SELECTED EXCERPT »

------------------------------------------------------------

"Why?" he asks, over and over, as I attempt to narrate a series of historical events. I'm not prepared for these questions and I'm surprised, and a little disappointed in myself, that I was caught off guard.
But who has adequate answers to the "Why?" questions when you're trying to teach children about the horrors that have been perpetrated on innocent humans? Who is able to sufficiently explain war?
My son learning about the U.S. bombing of Laos (1964-1973).
I'm in northern Laos with my husband and nine-year-old son. We're in the small city of Luang Prabang, the UNESCO-preserved, ancient royal capital, a city surrounded by mountains and nestled between two rivers and said to house 30 Buddhist temples and over 1000 monks. We wake up at dawn every day to watch the alms procession: hundreds of monks silently make their rounds through the city, clad in saffron robes, receiving food from the locals. Boys younger than my son are amongst these monks, many of whom join the temples as a way to get a free education.
Laos is the poorest country in Southeast Asia, with the average annual income about $1000. When I share that statistic with my son, he responds with a barrage of "Why?" questions. How do you explain poverty to a nine-year-old? And yet, this is what I want him to ask.
"It's the history," I start with. "You can't understand why people are so poor without understanding the history." I'd become a history teacher because of how strongly I believe in this -- can't understand the present without understanding the complicated, messy past.
And so I begin with colonialism and attempt to explain how it was that a few European powers came to dominate most of Africa, Latin America and Asia. I'm doing okay with the "Why?" questions at this point even though this series of events is still hard for me to digest.
It all falls apart when we get to the U.S. government's secret bombing of Laos. Here are the facts, in case you don't know them:
- From 1964 to 1973, the U.S. dropped more than two million tons of bombs on Laos, equal to a planeload of bombs every eight minutes, 24 hours a day, for nine years.
- Laos is the most heavily bombed country per capita in history.
- During those years, countless villages were destroyed as well as fields and livestock, and hundreds of thousands of Lao people were displaced. The number of dead was difficult to determine.
- The war and destruction and suffering didn't end after 1973. One-third of the bombs did not explode, and so, for over 35 years, the Lao people continue to be maimed and killed from unexploded ordnance.
I want my son to know this history, so we visit the Unexploded Ordnance Centre in Luang Prabang. Here he sees dozens of these devices that had caused so much destruction, as well as photos of maimed children.
Displays in the Centre for Unexploded Ordnance, Laos
I try explaining about the Cold War and how the U.S. government felt that if Vietnam "fell" to the communists, all of Southeast Asia would crumble, and then the entire developing world, and then the Soviets would take over the U.S. I try to explain about the Ho Chi Minh Trail and the North Vietnamese Army and so on.

------------------------------------------------------------

REQUIRED WORK »
Answer these questions from the text about Laos above.
(a) How many Buddhist temples is Luang Prabang said to house?
(b) What is the average annual income in Laos?
(c) What share of the bombs dropped on Laos did not explode?

------------------------------------------------------------

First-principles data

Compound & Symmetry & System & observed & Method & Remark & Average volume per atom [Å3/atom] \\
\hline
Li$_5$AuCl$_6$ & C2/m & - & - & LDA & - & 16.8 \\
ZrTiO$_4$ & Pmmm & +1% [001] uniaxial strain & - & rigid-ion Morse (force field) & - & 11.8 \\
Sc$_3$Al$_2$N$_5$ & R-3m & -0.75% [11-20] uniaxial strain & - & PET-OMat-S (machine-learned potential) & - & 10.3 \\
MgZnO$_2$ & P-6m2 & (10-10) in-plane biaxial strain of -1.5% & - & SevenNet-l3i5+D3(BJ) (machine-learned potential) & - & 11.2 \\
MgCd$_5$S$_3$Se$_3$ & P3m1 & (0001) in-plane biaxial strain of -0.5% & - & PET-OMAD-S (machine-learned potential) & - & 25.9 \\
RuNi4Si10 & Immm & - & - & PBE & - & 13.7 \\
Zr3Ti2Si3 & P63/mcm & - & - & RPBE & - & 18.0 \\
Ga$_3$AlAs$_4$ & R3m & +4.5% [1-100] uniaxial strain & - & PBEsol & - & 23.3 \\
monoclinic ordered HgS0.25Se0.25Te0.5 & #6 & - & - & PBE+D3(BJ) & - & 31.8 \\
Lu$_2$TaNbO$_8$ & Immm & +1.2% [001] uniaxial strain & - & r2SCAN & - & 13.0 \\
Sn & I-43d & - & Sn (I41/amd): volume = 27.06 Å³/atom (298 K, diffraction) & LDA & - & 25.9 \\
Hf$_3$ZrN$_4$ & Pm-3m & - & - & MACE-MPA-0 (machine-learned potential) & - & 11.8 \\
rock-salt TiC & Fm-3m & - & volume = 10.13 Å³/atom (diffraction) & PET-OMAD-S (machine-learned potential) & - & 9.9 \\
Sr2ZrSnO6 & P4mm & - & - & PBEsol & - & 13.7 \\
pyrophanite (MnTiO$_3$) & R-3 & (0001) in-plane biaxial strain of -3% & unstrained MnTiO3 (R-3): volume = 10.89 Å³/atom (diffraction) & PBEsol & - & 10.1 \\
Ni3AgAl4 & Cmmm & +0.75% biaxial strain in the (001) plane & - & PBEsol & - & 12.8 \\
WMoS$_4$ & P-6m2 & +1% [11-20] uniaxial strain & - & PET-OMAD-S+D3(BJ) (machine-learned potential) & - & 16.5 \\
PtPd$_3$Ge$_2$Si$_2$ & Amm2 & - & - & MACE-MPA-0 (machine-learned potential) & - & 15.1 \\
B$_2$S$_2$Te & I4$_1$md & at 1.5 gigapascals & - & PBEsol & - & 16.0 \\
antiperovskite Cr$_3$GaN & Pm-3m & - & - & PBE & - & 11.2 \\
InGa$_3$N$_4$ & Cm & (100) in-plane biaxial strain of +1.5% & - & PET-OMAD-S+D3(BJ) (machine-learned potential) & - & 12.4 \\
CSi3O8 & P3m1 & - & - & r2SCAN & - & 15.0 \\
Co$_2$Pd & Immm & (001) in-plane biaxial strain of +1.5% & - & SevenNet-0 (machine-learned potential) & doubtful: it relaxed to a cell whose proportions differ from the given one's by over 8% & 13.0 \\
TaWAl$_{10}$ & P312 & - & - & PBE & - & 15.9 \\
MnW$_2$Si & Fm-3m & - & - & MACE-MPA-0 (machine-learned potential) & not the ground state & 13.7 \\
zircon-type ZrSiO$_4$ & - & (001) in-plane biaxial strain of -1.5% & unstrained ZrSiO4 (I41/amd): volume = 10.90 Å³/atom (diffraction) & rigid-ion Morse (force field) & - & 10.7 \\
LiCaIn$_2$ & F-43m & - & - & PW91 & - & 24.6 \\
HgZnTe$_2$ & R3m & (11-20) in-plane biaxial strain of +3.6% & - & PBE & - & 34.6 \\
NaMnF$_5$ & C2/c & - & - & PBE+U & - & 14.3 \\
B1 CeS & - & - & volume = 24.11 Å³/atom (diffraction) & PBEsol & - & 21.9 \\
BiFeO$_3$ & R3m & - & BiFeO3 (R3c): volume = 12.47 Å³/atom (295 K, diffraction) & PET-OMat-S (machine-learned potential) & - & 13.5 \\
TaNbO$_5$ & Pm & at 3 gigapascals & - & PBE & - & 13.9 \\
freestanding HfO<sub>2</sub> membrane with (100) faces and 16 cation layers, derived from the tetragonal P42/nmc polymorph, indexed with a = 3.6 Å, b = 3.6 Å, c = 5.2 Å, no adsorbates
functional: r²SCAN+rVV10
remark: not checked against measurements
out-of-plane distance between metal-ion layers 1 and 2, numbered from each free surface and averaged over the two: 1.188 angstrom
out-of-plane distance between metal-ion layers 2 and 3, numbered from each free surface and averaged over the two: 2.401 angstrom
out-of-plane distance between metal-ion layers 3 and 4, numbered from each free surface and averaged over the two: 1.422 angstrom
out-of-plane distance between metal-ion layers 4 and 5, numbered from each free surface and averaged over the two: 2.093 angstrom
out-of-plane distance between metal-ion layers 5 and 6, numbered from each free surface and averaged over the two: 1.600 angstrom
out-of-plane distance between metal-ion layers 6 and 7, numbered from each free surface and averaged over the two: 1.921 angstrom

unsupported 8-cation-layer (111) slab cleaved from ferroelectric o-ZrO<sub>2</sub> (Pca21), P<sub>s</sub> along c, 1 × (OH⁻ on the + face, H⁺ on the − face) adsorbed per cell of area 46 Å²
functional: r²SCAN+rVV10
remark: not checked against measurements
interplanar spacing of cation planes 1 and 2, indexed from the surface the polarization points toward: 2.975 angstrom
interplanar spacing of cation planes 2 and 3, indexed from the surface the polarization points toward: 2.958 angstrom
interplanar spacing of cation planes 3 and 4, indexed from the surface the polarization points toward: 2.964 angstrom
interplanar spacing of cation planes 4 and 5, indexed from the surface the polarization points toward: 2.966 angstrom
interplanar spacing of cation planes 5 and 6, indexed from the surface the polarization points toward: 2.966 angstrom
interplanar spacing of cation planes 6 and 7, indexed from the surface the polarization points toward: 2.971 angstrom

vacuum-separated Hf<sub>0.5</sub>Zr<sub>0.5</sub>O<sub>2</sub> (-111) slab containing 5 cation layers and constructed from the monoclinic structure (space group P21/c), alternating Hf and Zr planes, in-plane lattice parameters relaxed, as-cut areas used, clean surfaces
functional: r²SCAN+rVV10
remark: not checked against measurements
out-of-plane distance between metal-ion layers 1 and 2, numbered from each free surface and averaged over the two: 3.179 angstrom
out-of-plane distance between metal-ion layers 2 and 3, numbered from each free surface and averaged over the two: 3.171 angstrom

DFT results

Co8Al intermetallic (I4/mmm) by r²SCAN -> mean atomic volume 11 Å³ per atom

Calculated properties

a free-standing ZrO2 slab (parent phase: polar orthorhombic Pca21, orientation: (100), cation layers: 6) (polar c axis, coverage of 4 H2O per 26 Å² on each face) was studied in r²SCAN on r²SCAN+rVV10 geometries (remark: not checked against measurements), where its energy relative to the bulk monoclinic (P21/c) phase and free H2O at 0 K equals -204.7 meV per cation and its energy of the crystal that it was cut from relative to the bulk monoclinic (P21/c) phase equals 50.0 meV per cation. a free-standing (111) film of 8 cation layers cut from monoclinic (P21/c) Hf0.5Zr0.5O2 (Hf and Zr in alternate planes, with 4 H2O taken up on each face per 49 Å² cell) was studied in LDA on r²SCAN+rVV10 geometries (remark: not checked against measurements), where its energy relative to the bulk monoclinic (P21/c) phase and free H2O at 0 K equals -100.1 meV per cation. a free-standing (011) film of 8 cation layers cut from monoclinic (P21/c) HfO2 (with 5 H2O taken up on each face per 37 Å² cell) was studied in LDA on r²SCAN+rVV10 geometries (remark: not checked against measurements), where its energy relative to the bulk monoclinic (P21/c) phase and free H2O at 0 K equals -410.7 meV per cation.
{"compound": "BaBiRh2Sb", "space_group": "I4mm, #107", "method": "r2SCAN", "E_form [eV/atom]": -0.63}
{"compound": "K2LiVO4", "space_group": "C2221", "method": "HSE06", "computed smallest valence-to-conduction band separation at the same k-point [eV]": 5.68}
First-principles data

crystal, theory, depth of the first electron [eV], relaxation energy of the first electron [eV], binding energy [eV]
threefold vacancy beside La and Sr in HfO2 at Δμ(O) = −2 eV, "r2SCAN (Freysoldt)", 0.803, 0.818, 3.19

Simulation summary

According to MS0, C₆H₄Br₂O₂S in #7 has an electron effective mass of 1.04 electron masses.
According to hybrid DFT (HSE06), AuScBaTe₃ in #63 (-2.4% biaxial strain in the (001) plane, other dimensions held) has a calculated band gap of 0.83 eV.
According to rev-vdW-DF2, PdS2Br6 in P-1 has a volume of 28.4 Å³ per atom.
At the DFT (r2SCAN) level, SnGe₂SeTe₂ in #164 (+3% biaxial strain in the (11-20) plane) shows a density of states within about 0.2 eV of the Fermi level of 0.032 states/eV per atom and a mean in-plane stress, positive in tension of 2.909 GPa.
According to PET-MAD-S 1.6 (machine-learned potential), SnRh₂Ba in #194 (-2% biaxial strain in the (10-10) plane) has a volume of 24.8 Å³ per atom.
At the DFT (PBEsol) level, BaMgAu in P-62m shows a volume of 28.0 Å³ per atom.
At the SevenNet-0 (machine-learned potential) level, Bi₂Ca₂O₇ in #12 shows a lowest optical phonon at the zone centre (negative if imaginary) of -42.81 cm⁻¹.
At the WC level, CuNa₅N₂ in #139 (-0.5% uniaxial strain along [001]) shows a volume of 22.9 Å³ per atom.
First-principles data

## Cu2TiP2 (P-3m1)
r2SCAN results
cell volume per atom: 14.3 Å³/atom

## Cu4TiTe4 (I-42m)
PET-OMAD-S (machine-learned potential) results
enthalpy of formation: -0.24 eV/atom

------------------------------------------------------------

YOUR SOLUTION »
(a) 30 temples.
(b) About $1000.
(c) One-third.